As with my last series of tests, I have measured the time taken to complete different numbers of identical processes running at different QoS levels for macOS to assign them to different cores. At low QoS, these have run 1-4 processes on the E cores in an original M1 chip, and 1-2 processes on those in an M1 Pro. At high QoS, these have run 1-8 processes on the P cores in an M1 Pro.

In each case, I have plotted the overall time taken to complete all the test processes against the number of processes run. Although those processes are normally distributed across all the cores in a cluster, the total CPU % shown in Activity Monitor equals that expected if processes had been allocated to single cores. For example, running 2 processes at low QoS on an original M1 results in their being run exclusively on the E cores at an indicated 200% CPU, with each of the four E cores averaging around 50% CPU.

Further details are given in my previous articles:
How can you compare the performance of M1 chips? 2 Core allocation
Comparing performance of M1 chips: 3 P and E
Comparing performance of M1 chips: 4 Icestorm
Do M1 Pro and Max CPUs run slower on battery?

Results

Each of these graphs is very similar, so I’ll explain how they work using the empty loop as an example.

m1allCoresLoop

Looking first at the solid line, that’s a linear regression through the loop throughputs measured as 10^9 loops per second, against the number of processes run on P cores. That has a gradient of almost 3, indicating that each P core runs this minimal loop at a rate of 3 billion loops per second. The broken line is the equivalent regression for the four E cores in an original M1 chip, each of which runs the loop at a rate of 1 billion loops per second, a third of a P core.

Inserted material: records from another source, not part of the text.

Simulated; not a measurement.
{"formula": "CaZrO3", "space_group": "I4/mcm", "property": "electric field gradients and quadrupole couplings", "method": {"name": "r²SCAN", "program": "dft", "known_error": "In our tests on 74 crystals, 83 quadrupole couplings of various elements lay typically 10% from the measured ones, and within 25% four times in five, though small ones can be far off."}, "notes": ["The gradients are for atoms at rest. Vzz is the tensor's principal value of largest size. A coupling is the size of eQVzz/h, for the isotope's tabulated quadrupole moment Q (Stone, IAEA, INDC(NDS)-0833, 2021). A site's number counts its element's sites in the structure's order.", "The remaining notes are on the crystal's structure and ground state.", "The gap in r²SCAN is typically 20 to 30% too narrow, by our tests."], "structure": {"cell": {"a": 5.657, "c": 8.238}, "sites": [["Ca", "4b", 0, 0.5, 0.25], ["Zr", "4c", 0, 0, 0], ["O", "4a", 0, 0, 0.25], ["O", "8h", 0.1736, 0.6736, 0]], "relaxed_in": "r²SCAN", "starting_structure": "a guess, made by putting other elements into a known structure and scaling its cell"}, "values": {"sites": {"Ca": {"Vzz_1e21_V_per_m2": -4.67, "asymmetry": 0.0, "isotope": "43Ca", "quadrupole_coupling_size_MHz": 4.61, "highest_NQR_line_MHz": 0.988}, "Zr": {"Vzz_1e21_V_per_m2": -2.3, "asymmetry": 0.0, "isotope": "91Zr", "quadrupole_coupling_size_MHz": 9.79, "highest_NQR_line_MHz": 2.94}, "O1": {"Vzz_1e21_V_per_m2": -3.2, "asymmetry": 0.0, "Vzz_axis": "along c (towards a neighbouring Zr)", "isotope": "17O", "quadrupole_coupling_size_MHz": 1.98, "highest_NQR_line_MHz": 0.595}, "O2": {"Vzz_1e21_V_per_m2": 1.91, "asymmetry": 0.07, "Vzz_axis": "along c", "isotope": "17O", "quadrupole_coupling_size_MHz": 1.18, "highest_NQR_line_MHz": 0.355}}}, "ground_state": {"method": "r²SCAN", "program": "dft", "energy_above_hull_meV_per_atom": 73, "magnetic_order": "none"}, "notes_on_the_results": {"notes": ["By Löwdin's projections, O1's p orbital along the axis of Vzz holds 1.68 electrons, and the two across it 1.68 each on average; O2's p orbital along the axis of Vzz holds 1.67 electrons, and the two across it 1.68 each on average. These counts move charge from anions to cations, so they compare only between sites with like neighbours, and to about 0.03 electron. In our tests an imbalance of under 0.2 electron followed the gradient poorly.", "The remaining notes are on the crystal's structure and ground state.", "The crystal lies 73 meV per atom above another structure of this formula, a measured one (COD 1532747) in space group Pnma."]}, "run_times": {"this_property": ["r²SCAN single point with electric field gradients (10 atoms, 7×7×7 k-mesh): 9 s on 4 vCPUs (AMD EPYC).", "r²SCAN single point (10 atoms, 7×7×7 k-mesh): 11 s on 4 vCPUs (AMD EPYC).", "Together these used 80 vCPU-seconds."]}}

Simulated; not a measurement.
{"formula": "EuO", "space_group": "Fm-3m", "property": "sound speeds, the Debye temperature, and rough estimates of the thermal conductivity", "method": {"name": "Christoffel's equation for sound, starting from the crystal as relaxed in PBE", "program": "dft", "run_in": "PBE", "by_quantity": ["Debye temperature, longitudinal speed of sound, transverse speed of sound: PBE, from the elastic constants"], "in_general": "The elastic constants, from strained cells in the ground state's own method, give the speeds and the Debye temperature. Cahill's model gives the conductivity of a glass, and Slack's formula a rough one for the crystal, with no scattering calculated and the anharmonicity guessed from Poisson's ratio. In our test on 51 measured crystals, with r²SCAN's elastic constants, Slack's was typically off by a factor of 2.6, either way. The ground state's own program gives the stresses. Our own scripts fit the elastic constants to them, and apply the published formulas.", "caveats": ["The ground state's runs didn't search the filling of the open d or f shell, so a state of lower energy, perhaps with a gap, may have been missed."]}, "values": {"longitudinal_sound_speed_of_a_polycrystal_in_km/s": 4.58, "shear_sound_speed_of_a_polycrystal_in_km/s": 2.7, "Debye_mean_of_the_sound_speeds_in_km/s": 2.99, "highest_sound_speed_in_any_direction_in_km/s": 4.78, "lowest_sound_speed_in_any_direction_in_km/s": 2.55, "acoustic_impedance_of_a_polycrystal_in_MRayl": 39.4, "Debye_temperature_from_the_elastic_constants_in_K": 351, "least_lattice_thermal_conductivity_at_300_K_by_Cahill's_model_in_W/(m_K)": 0.8, "lattice_thermal_conductivity_at_300_K_by_Slack's_formula_in_W/(m_K)": null}, "structure": {"cell": {"a": 5.062}, "sites": [["Eu", "4a", 0, 0, 0], ["O", "4b", 0.5, 0.5, 0.5]], "relaxed_in": "PBE", "starting_structure": "a measured one from the Crystallography Open Database"}, "notes_on_the_results": {"notes": ["Sound, from the elastic constants by the DFT code's PBE: in a polycrystal 4.58 km/s lengthwise and 2.70 in shear, from a bulk modulus of 96.5 GPa, a shear modulus of 62.8 GPa and a density of 8.60 g/cm³. Its acoustic impedance is 39.4 MRayl.", "The three waves' speeds in km/s are 4.78, 2.55 and 2.55 along a. Over all directions they range from 2.55 to 4.78.", "Debye temperature: 351 K, from a mean speed of 2.99 km/s, which is over the single crystal's directions and weights the slowest waves most.", "Cahill's model gives 0.80 W/(m K) at 300 K for the conductivity that its lattice would have as a glass, which is roughly the least that it could have.", "In PBE it is a metal, whose electrons carry and scatter heat, so Slack's estimate is left out."]}, "run_times": {"this_calculation": ["PBE relaxation in a fixed cell for the elastic constants, 2 runs (2 atoms, 23×23×23 k-mesh, spin-polarised, 1 step): 22 to 47 s each on 16 vCPUs (Intel Xeon).", "PBE relaxation in a fixed cell for the elastic constants (2 atoms, 23×23×23 k-mesh, spin-polarised, 1 step): 8 s on 4 vCPUs (Intel Xeon).", "Together these used 19 vCPU-minutes."]}}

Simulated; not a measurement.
{"formula": "Rb2PbP2O7", "space_group": "C2/c", "property": "effective masses", "method": {"name": "r²SCAN without spin–orbit coupling or phonons, as the bare bands' conductivity masses, averaged over each edge's carriers at 300 K", "program": "The DFT code and BoltzTraP2 26.3.1", "known_error": "Without spin–orbit coupling, masses in compounds of Tl, Pb, Bi, Po or At can be far off, and in our tests on two lead chalcogenides were about four times the measured ones or more."}, "notes": ["A carrier's mass is the harmonic mean over directions.", "The distance to the next band is the least at one k-point, among the states within 0.1 eV of the edge.", "Spin–orbit coupling on its heavy atoms can change the masses markedly.", "Coordinates of k are in the reciprocal axes of the conventional cell.", "The remaining notes are on the crystal's structure and ground state.", "The gap in r²SCAN is typically 20 to 30% too narrow, by our tests.", "With spin–orbit coupling a gap in r²SCAN is usually too narrow, so it needn't be nearer the real one than the gap without."], "caution": "The crystal's structure or ground state is in some doubt; see the notes after the results.", "values": {"electron_mass_mₑ": 1.2, "electron_masses_by_direction_mₑ": {"at 6° from the normal to the bc plane": 0.85, "along b": 1.1, "at 6° from c": 3.3}, "electron_density_of_states_mass_mₑ": 1.4, "effective_density_of_conduction_states_at_300_K_per_cm3": 4.4e+19, "conduction_bottom_at": "Γ", "distance_to_the_next_conduction_band_eV": 0.03, "hole_mass_mₑ": 2.9, "hole_masses_by_direction_mₑ": {"at 21° from a": 1.7, "at 5° from [101]": 4.0, "along b": 4.9}, "hole_density_of_states_mass_mₑ": 2.9, "effective_density_of_valence_states_at_300_K_per_cm3": 1.2e+20, "valence_top_at": "zone-boundary point k = (1, 0, 0)", "distance_to_the_next_valence_band_eV": 0.05}, "structure": {"cell": {"a": 10.297, "b": 5.925, "c": 13.538, "beta": 107.43}, "sites": [["Rb", "8f", 0.1491, 0.2154, 0.6653], ["Pb", "4c", 0.25, 0.25, 0], ["P", "8f", 0.0239, 0.2762, 0.3633], ["O", "4e", 0, 0.1554, 0.25], ["O", "8f", 0.0987, 0.5029, 0.8615], ["O", "8f", 0.1054, 0.1013, 0.438], ["O", "8f", 0.1199, 0.3108, 0.1293]], "relaxed_in": "r²SCAN", "starting_structure": "a calculated one from the Open Quantum Materials Database"}, "ground_state": {"method": "r²SCAN", "program": "dft", "energy_above_hull_meV_per_atom": 8, "magnetic_order": "none"}, "notes_on_the_results": {"notes": ["The remaining notes are on the crystal's structure and ground state.", "The crystal lies 8 meV per atom above another structure of this formula, one built by analogy with a form of Na₂PbP₂O₇, in space group P-1."]}, "run_times": {"this_property": ["r²SCAN single point with band energies, 6 runs (24 atoms, 30 k-points): from 9 s (bands at 107 k-points) to 86 s (bands at 320 k-points) on 16 vCPUs, summing to 3.8 min.", "BoltzTraP2, band interpolation and Boltzmann transport (24 atoms, 6 bands, 661 irreducible k-points): 35 s on 4 vCPUs (AMD EPYC).", "Together these used 63 vCPU-minutes."]}}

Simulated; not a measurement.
{"formula": "Co3PdAl4", "space_group": "P4/mmm", "property": "Bader charges", "method": {"name": "r²SCAN, with Bader's analysis of the density", "program": "our DFT code", "known_error": "In our tests on over 100 crystals, our DFT code's and VASP's mean charges of an element differed by 0.01 e in the median, and by about 0.3 e at most, in perchlorates, where our DFT code's match a calculation with all the electrons."}, "notes": ["A Bader charge is not an oxidation state: in a salt it's usually smaller, and in an alloy it also counts how the atoms share the space.", "Our own script averages the atoms' charges, and gives any maximum of the density on a bond between two like atoms of a non-metal or metalloid to those atoms.", "Electrons between the atoms, as in an electride, count as an atom's unless the density has a maximum there.", "The remaining notes are on the crystal's structure and ground state.", "r²SCAN puts the magnetic metals Cr, Fe and Co too low in energy beside many of their compounds, so one that has been made can seem unstable, most of all where that element is among its competing phases.", "r²SCAN can give a metal moments that are too large, or that the real one lacks, and can choose the wrong order."], "caution": "The crystal's structure or ground state is in some doubt; see the notes after the results.", "structure": {"cell": {"a": 2.878, "c": 11.741}, "sites": [["Co", "1a", 0, 0, 0], ["Co", "2g", 0, 0, 0.2423], ["Pd", "1b", 0, 0, 0.5], ["Al", "2h", 0.5, 0.5, 0.1196], ["Al", "2h", 0.5, 0.5, 0.3577]], "relaxed_in": "r²SCAN", "starting_structure": "a calculated one from the Alexandria database"}, "values": {"mean_charges_e": {"Co": -2.04, "Pd": -1.65, "Al": 1.94}, "mean_basin_volumes_Å3": {"Co": 18.3, "Pd": 20.4, "Al": 5.5}}, "ground_state": {"method": "r²SCAN", "program": "our DFT code", "energy_above_hull_meV_per_atom": 21, "magnetic_order": "antiferromagnetic"}, "notes_on_the_results": {"notes": ["The remaining notes are on the crystal's structure and ground state.", "In its magnetic order, a distortion strains the crystal by up to 1.3%, which is averaged out in the structure that is given."]}, "run_times": {"this_property": ["Our DFT code, r²SCAN single point with Bader charges (16 atoms, 512 k-points, spin-polarised): 84 s on 16 vCPUs (AMD EPYC)."]}}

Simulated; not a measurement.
{"formula": "LiTl(BF4)2", "space_group": "R-3", "property": "spin–orbit splittings at the band edges", "method": {"name": "r²SCAN with spin–orbit coupling", "program": "dft", "known_error": "In our tests on 11 semiconductors with no atom heavier than tellurium, r²SCAN's split-off energies were typically 5% under the measured ones (in Carrier and Wei, arXiv:cond-mat/0403409), while its gaps are usually too narrow, and its spin splittings have had only one test against measurement (Sakano et al., arXiv:1205.3005)."}, "notes": ["The bands, and so the gap, were made self-consistent with spin–orbit coupling, with no atom moved.", "The crystal has an inversion, which with time reversal keeps every level twofold, so no band's spins are split.", "Coordinates of k are in the reciprocal axes of the conventional cell.", "The remaining notes are on the crystal's structure and ground state.", "Without spin–orbit coupling, the gap in r²SCAN of a halide of Tl or Pb is typically about 10% too narrow.", "With spin–orbit coupling a gap in r²SCAN is usually too narrow, so it needn't be nearer the real one than the gap without."], "structure": {"cell": {"a": 4.869, "c": 22.312}, "sites": [["Li", "3a", 0, 0, 0], ["Tl", "3b", 0, 0, 0.5], ["B", "6c", 0, 0, 0.2612], ["F", "6c", 0, 0, 0.1975], ["F", "18f", 0.0417, 0.4178, 0.3861]], "relaxed_in": "r²SCAN", "starting_structure": "a calculated one from the Alexandria database"}, "values": {"r²SCAN_gap_without_the_coupling_eV": 6.43, "r²SCAN_gap_with_the_coupling_eV": 6.06, "valence_top_at": "near k = (0.63, −0.33, 0.33)", "conduction_bottom_at": "zone-boundary point k = (0, 0, 1.5)", "valence_spin_splitting_meV": 0, "valence_spin_splitting_coefficient_α_eV_Å": 0, "conduction_spin_splitting_meV": 0, "conduction_spin_splitting_coefficient_α_eV_Å": 0}, "ground_state": {"method": "r²SCAN", "program": "dft", "energy_above_hull_meV_per_atom": 0, "magnetic_order": "none"}, "notes_on_the_results": {"notes": ["Without the coupling, neither edge is a threefold level that lies clear of the other bands, so no split-off energy is given."]}, "run_times": {"this_property": ["r²SCAN+SOC single point with band energies (12 atoms, 64 k-points, with a search for the band edges over many further k-points): 9 s on 16 vCPUs (Intel Xeon)."]}}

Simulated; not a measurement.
{"formula": "In3SiF7", "space_group": "Cm", "property": "second-order optical susceptibility", "method": {"name": "r²SCAN perturbation theory to third order, for the electrons at low frequency with the ions held, on the structure from r²SCAN+rVV10", "program": "The DFT code, with our own scripts for the figures over directions", "known_error": "In our tests on 17 crystals with gaps over 1.5 eV in r²SCAN, a main entry was typically 15% from the one measured with infrared light and at worst 3 times it, in NaNO₂, and small entries were far rougher."}, "notes": ["The response has local fields but no excitons, and keeps r²SCAN's own gap, which is about 2.3 eV on its k-mesh, though a mesh can miss the band edges.", "d is half of χ⁽²⁾, in Voigt's notation with x along a, y along b and z normal to both. Symmetry, and Kleinman's at low frequency, gives the entries that aren't listed, and all change sign in the inverted crystal.", "A powder's d is Kurtz and Perry's root mean square over orientations, which ignores phase matching. The largest d is a size, without its sign.", "Miller's ratio is the powder's d over the cube of the mean linear susceptibility.", "The remaining notes are on the crystal's structure and ground state.", "The gap of a halide in r²SCAN+rVV10 is typically 25 to 35% too narrow, by our tests."], "caution": "Some of these results are doubtful; see the notes after them.", "structure": {"cell": {"a": 7.763, "b": 7.684, "c": 6.874, "beta": 116.73}, "sites": [["In", "2a", 0, 0, 0], ["In", "4b", 0.0281, 0.2422, 0.5516], ["Si", "2a", 0.5291, 0, 0.1073], ["F", "2a", 0.0543, 0, 0.3566], ["F", "2a", 0.3946, 0, 0.2496], ["F", "2a", 0.6687, 0, 0.9796], ["F", "4b", 0.1719, 0.3427, 0.2835], ["F", "4b", 0.3864, 0.1563, 0.9444]], "relaxed_in": "r²SCAN+rVV10", "starting_structure": "a calculated one from the Alexandria database"}, "values": {"powder_d_pm_per_V": 8.17, "largest_d_with_pump_and_harmonic_polarised_alike_pm_per_V": 13.3, "light_polarised_for_that_d": "at θ = 31° from z and φ = 180° from x", "d_pm_per_V": {"d33": 10.6, "d11": -6.67, "d32": 4.47, "d13": -3.2, "d12": -3.06, "d31": 3.04}, "refractive_indices_for_light_polarised": {"at θ = 42° from z and φ = 0° from x": 1.87, "along b": 1.989, "at θ = 48° from z and φ = 180° from x": 2.03}, "miller_ratio_pm_per_V": 0.35}, "ground_state": {"method": "r²SCAN+rVV10", "program": "dft", "energy_above_hull_meV_per_atom": 32, "magnetic_order": "none"}, "notes_on_the_results": {"notes": ["A vibration at Γ is imaginary, at 56i cm⁻¹, so in r²SCAN+rVV10 the crystal would distort, unless zero-point motion or heat holds it. The values are for the structure as it stands."]}, "run_times": {"this_property": ["r²SCAN DFPT Raman tensors and χ⁽²⁾ with their ground state (11 atoms, 100 k-points, further k-points of its own for the field's response): 5.1 min on 16 vCPUs (Intel Xeon)."]}}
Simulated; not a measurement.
{"formula": "Ba2AgCuS2F2", "space_group": "P-4m2", "property": "electronic permittivity and Born charges", "method": {"name": "HSE06 perturbation theory, with the ions held, on the structure from r²SCAN", "program": "dft", "known_error": "In our tests of HSE06 on 19 crystals without moments, the electronic permittivity was typically 2% from the measured one, and at worst 35% too low."}, "notes": ["The indices and the reflectance, at normal incidence, hold well below the gap and above the vibrations, and the polarisability is by Clausius and Mossotti's relation. A single permittivity is a mean over directions, and the single index and the reflectance follow from the mean electronic permittivity. The principal indices are listed lowest first, and the birefringence is their spread.", "Tensors have x along a and y in the plane of a and b, and a Born tensor is that of the atom at its site's listed position, with a row for each direction of the field. An element's sites are numbered in the structure's order.", "The remaining notes are on the crystal's structure and ground state.", "r²SCAN puts Cu's and Ag's filled d levels too high, so such a compound's gap is typically 0.6 to 1.1 eV too narrow, and can close."], "caution": "Some of these results are doubtful; see the notes after them.", "values": {"electronic_permittivity": 4.55, "refractive_index": 2.13, "principal_refractive_indices": [1.965, 2.212, 2.212], "birefringence": 0.247, "reflectance_below_the_gap": 0.131, "electronic_polarisability_Å3_per_formula_unit": 20.8, "electronic_permittivity_tensor": [[4.89, 0, 0], [0, 4.89, 0], [0, 0, 3.86]], "born_charges_e": [{"site": "Ag", "mean": 0.86, "tensor": [[1.09, 0, 0], [0, 1.09, 0], [0, 0, 0.38]]}, {"site": "Ba", "mean": 2.94, "tensor": [[2.73, 0, 0], [0, 2.74, 0], [0, 0, 3.34]]}, {"site": "Cu", "mean": 0.99, "tensor": [[1.25, 0, 0], [0, 1.25, 0], [0, 0, 0.48]]}, {"site": "S", "mean": -2.2, "tensor": [[-2.6, 0, 0], [0, -2.47, 0], [0, 0, -1.53]]}, {"site": "F1", "mean": -1.66, "tensor": [[-1.37, 0, 0], [0, -1.37, 0], [0, 0, -2.24]]}, {"site": "F2", "mean": -1.66, "tensor": [[-1.37, 0, 0], [0, -1.37, 0], [0, 0, -2.24]]}]}, "structure": {"cell": {"a": 4.184, "c": 9.2}, "sites": [["Ag", "1a", 0, 0, 0], ["Ba", "2g", 0, 0.5, 0.3279], ["Cu", "1b", 0.5, 0.5, 0], ["S", "2g", 0, 0.5, 0.8383], ["F", "1c", 0.5, 0.5, 0.5], ["F", "1d", 0, 0, 0.5]], "relaxed_in": "r²SCAN", "starting_structure": "a calculated one from the Open Quantum Materials Database"}, "ground_state": {"method": "r²SCAN", "program": "dft", "energy_above_hull_meV_per_atom": 32, "magnetic_order": "none"}, "notes_on_the_results": {"notes": ["The structure's stability wasn't tested in HSE06. In r²SCAN a vibration at Γ is imaginary, at 60i cm⁻¹."]}, "run_times": {"this_property": ["HSE06 single point (8 atoms, 32 k-points): 21 s on 16 vCPUs (Intel Xeon).", "HSE06 DFPT permittivity and Born charges with their ground state (8 atoms, 32 k-points, further k-points of its own for the field's response): 29 s on 16 vCPUs (AMD EPYC).", "Together these used 13 vCPU-minutes."]}}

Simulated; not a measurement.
{"formula": "Ag3InF6", "space_group": "R-3c", "property": "Bader charges", "method": {"name": "r²SCAN, with Bader's analysis of the density", "program": "our DFT code", "known_error": "In our tests on over 100 crystals, our DFT code's and VASP's mean charges of an element differed by 0.01 e in the median, and by about 0.3 e at most, in perchlorates, where our DFT code's match a calculation with all the electrons."}, "notes": ["A Bader charge is not an oxidation state: in a salt it's usually smaller, and in an alloy it also counts how the atoms share the space.", "Our own script averages the atoms' charges, and gives any maximum of the density on a bond between two like atoms of a non-metal or metalloid to those atoms.", "The remaining notes are on the crystal's structure and ground state.", "r²SCAN puts Cu's and Ag's filled d levels too high, so such a compound's gap is typically 1 to 2 eV too narrow, and can close."], "caution": "The crystal's structure or ground state is in some doubt; see the notes after the results.", "values": {"mean_charges_e": {"Ag": 0.79, "In": 2.17, "F": -0.76}, "mean_basin_volumes_Å3": {"Ag": 20.9, "In": 11.1, "F": 13.9}}, "structure": {"cell": {"a": 9.885, "c": 11.157}, "sites": [["Ag", "18e", 0.2243, 0, 0.25], ["In", "6b", 0, 0, 0], ["F", "36f", -0.0033, 0.1652, 0.6138]], "relaxed_in": "r²SCAN", "starting_structure": "a calculated one from the Open Quantum Materials Database"}, "ground_state": {"method": "r²SCAN", "program": "our DFT code", "energy_above_hull_meV_per_atom": 33, "magnetic_order": "none"}, "notes_on_the_results": {"notes": ["The remaining notes are on the crystal's structure and ground state.", "Another structure of this formula, one from the Materials Project in space group P2_1/c, lies 20 meV per atom below the crystal."]}, "run_times": {"this_property": ["Our DFT code, r²SCAN single point with Bader charges (20 atoms, 128 k-points): 24 s on 4 vCPUs (AMD EPYC)."]}}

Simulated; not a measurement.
{"formula": "NaAu2PSe4", "space_group": "I222", "property": "effective masses", "method": {"name": "r²SCAN+rVV10 without spin–orbit coupling or phonons, as the bare bands' conductivity masses, averaged over each edge's carriers at 300 K", "program": "The DFT code and BoltzTraP2 26.3.1", "known_error": "In our tests against HSE06 with spin–orbit coupling, r²SCAN's mean masses were 8% off for the electrons of 12 semiconductors and 13% off for the holes of nine, which were mostly too light."}, "notes": ["The layers lie in the ab plane.", "A carrier's mass is the harmonic mean over directions.", "The distance to the next band is the least at one k-point, among the states within 0.1 eV of the edge.", "Spin–orbit coupling on its heavy atoms can change the masses markedly.", "Coordinates of k are in the reciprocal axes of the conventional cell.", "The remaining notes are on the crystal's structure and ground state.", "The gap in r²SCAN+rVV10 is typically 20 to 30% too narrow, by our tests."], "structure": {"cell": {"a": 6.412, "b": 7.018, "c": 8.941}, "sites": [["Na", "2a", 0, 0, 0], ["Au", "4h", 0.5, 0.2852, 0], ["P", "2d", 0, 0.5, 0], ["Se", "8k", 0.1908, 0.3197, 0.8442]], "relaxed_in": "r²SCAN+rVV10", "starting_structure": "a calculated one from the Alexandria database"}, "values": {"electron_mass_mₑ": 0.87, "electron_masses_by_direction_mₑ": {"along c": 0.6, "along b": 0.74, "along a": 2.2}, "electron_mass_within_layers_mₑ": 1.1, "electron_density_of_states_mass_mₑ": 1.1, "effective_density_of_conduction_states_at_300_K_per_cm3": 3e+19, "conduction_bottom_at": "zone-boundary point k = (0, 0, 1)", "distance_to_the_next_conduction_band_eV": 1.34, "hole_mass_mₑ": 0.6, "hole_masses_by_direction_mₑ": {"along b": 0.39, "along c": 0.52, "along a": 1.9}, "hole_mass_within_layers_mₑ": 0.65, "hole_density_of_states_mass_mₑ": 0.74, "effective_density_of_valence_states_at_300_K_per_cm3": 1.6e+19, "valence_top_at": "zone-boundary point k = (0, 0, 1)", "distance_to_the_next_valence_band_eV": 0.31}, "ground_state": {"method": "r²SCAN+rVV10", "program": "dft", "energy_above_hull_meV_per_atom": 58, "magnetic_order": "none"}, "run_times": {"this_property": ["r²SCAN+rVV10 single point with band energies (8 atoms, 48 k-points, bands at 54 k-points): 31 s on 4 vCPUs (Intel Xeon).", "r²SCAN+rVV10 single point with band energies, 4 runs (8 atoms, 48 k-points): from 15 s (bands at 131 k-points) to 47 s (bands at 320 k-points) on 16 vCPUs (Intel Xeon), summing to 2.1 min.", "BoltzTraP2, band interpolation and Boltzmann transport (8 atoms, 3 bands, 300 irreducible k-points): 3 s on 4 vCPUs (AMD EPYC).", "Together these used 37 vCPU-minutes."]}}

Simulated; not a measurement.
{"formula": "Ba2NdMoO6", "space_group": "C2/m", "property": "band gap", "method": {"name": "HSE06, without phonons or spin–orbit coupling", "program": "our DFT code", "known_error": "In our one test on a magnet of a 4d or 5d metal HSE06's gap was about 2 eV wider than the measured one, and in 44 magnetic insulators of 3d metals it missed by 0.7 eV on average."}, "notes": ["Whether the gap is direct is judged in the zone of the magnetic cell, which is twice as large as the crystal's primitive cell and folds its bands.", "Real 4f levels can lie within the gap, and absorb light below it.", "An atomic sphere holds only a third to three quarters of a 4d or 5d ion's spin.", "The remaining notes are on the crystal's structure and ground state.", "A measured crystal that otherwise matches it is reported with a distortion to a lower symmetry, which the calculated one lacks.", "Nd is calculated as trivalent, with its 4f electrons held in the core, so their moment and levels are left out. Its PAW file is pslibrary's, regenerated with an added f projector that was set by agreement with VASP.", "The gap in r²SCAN+U may be too narrow, but a U on Mo or W can also open a gap in a crystal that is really a metal.", "r²SCAN+U can choose the wrong magnetic order, or give one to a crystal that really has none.", "A U can give moments to a compound with one d electron that really has none, as it does the metal SrVO₃, and VO₂, whose ions really pair.", "With a U, an order of the d orbitals can distort a crystal far more than it really does."], "caution": "Some of these results are doubtful; see the notes after them.", "structure": {"cell": {"a": 10.367, "b": 6.083, "c": 6.123, "beta": 125.72}, "sites": [["Ba", "4i", 0.248, 0, 0.7407], ["Nd", "2a", 0, 0, 0], ["Mo", "2d", 0, 0.5, 0.5], ["O", "4i", 0.2771, 0, 0.217], ["O", "8j", 0.0331, 0.266, 0.3028]], "relaxed_in": "r²SCAN+U (U = 2.7 eV on Mo)", "starting_structure": "a calculated one from the Materials Project"}, "values": {"band_gap_eV": 1.26, "gap_type": "indirect", "least_direct_gap_eV": 1.32, "sizes_of_the_largest_moments_within_atomic_spheres_μB": {"Mo": 0.5}}, "ground_state": {"method": "r²SCAN+U", "program": "our DFT code", "energy_above_hull_meV_per_atom": 4, "band_gap_eV": 0.94, "magnetic_order_without_4f_moments": "antiferromagnetic"}, "notes_on_the_results": {"notes": ["HSE06 can hold up moments and open a false gap in a compound of a 4d or 5d metal that is really a metal, as many ruthenates and molybdates are.", "The remaining notes are on the crystal's structure and ground state.", "The crystal's relaxation began in space group Fm-3m with 10 atoms in the primitive cell, and didn't keep that symmetry."]}, "run_times": {"this_property": ["Our DFT code, HSE06 single point with band energies, 2 runs (20 atoms, 24 k-points, bands at 6 k-points, spin-polarised): 8.8 to 9.4 min each on 16 vCPUs (AMD EPYC).", "Our DFT code, PBEsol+U single point, 2 runs (20 atoms, 8 k-points, spin-polarised): 12 to 16 s each on 4 vCPUs (AMD EPYC).", "Our DFT code, PBEsol+U search for the lowest filling of the orbitals (20 atoms, 8 k-points, spin-polarised, light settings): 59 s on 4 vCPUs (AMD EPYC).", "Together these used 4.9 vCPU-hours."]}}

There are also two points plotted with an x which start on the regression line for the E cores, but rise sharply above it for 2 processes. Those are the results from the two E cores in an M1 Pro chip. With a single process running on them, they follow the performance of the E cores in the M1, but loading a second process results in a loop throughput which matches the total of all four E cores in the M1. That occurs despite the observation in Activity Monitor’s CPU History window that, at that QoS, the test processes are confined to the two E cores alone.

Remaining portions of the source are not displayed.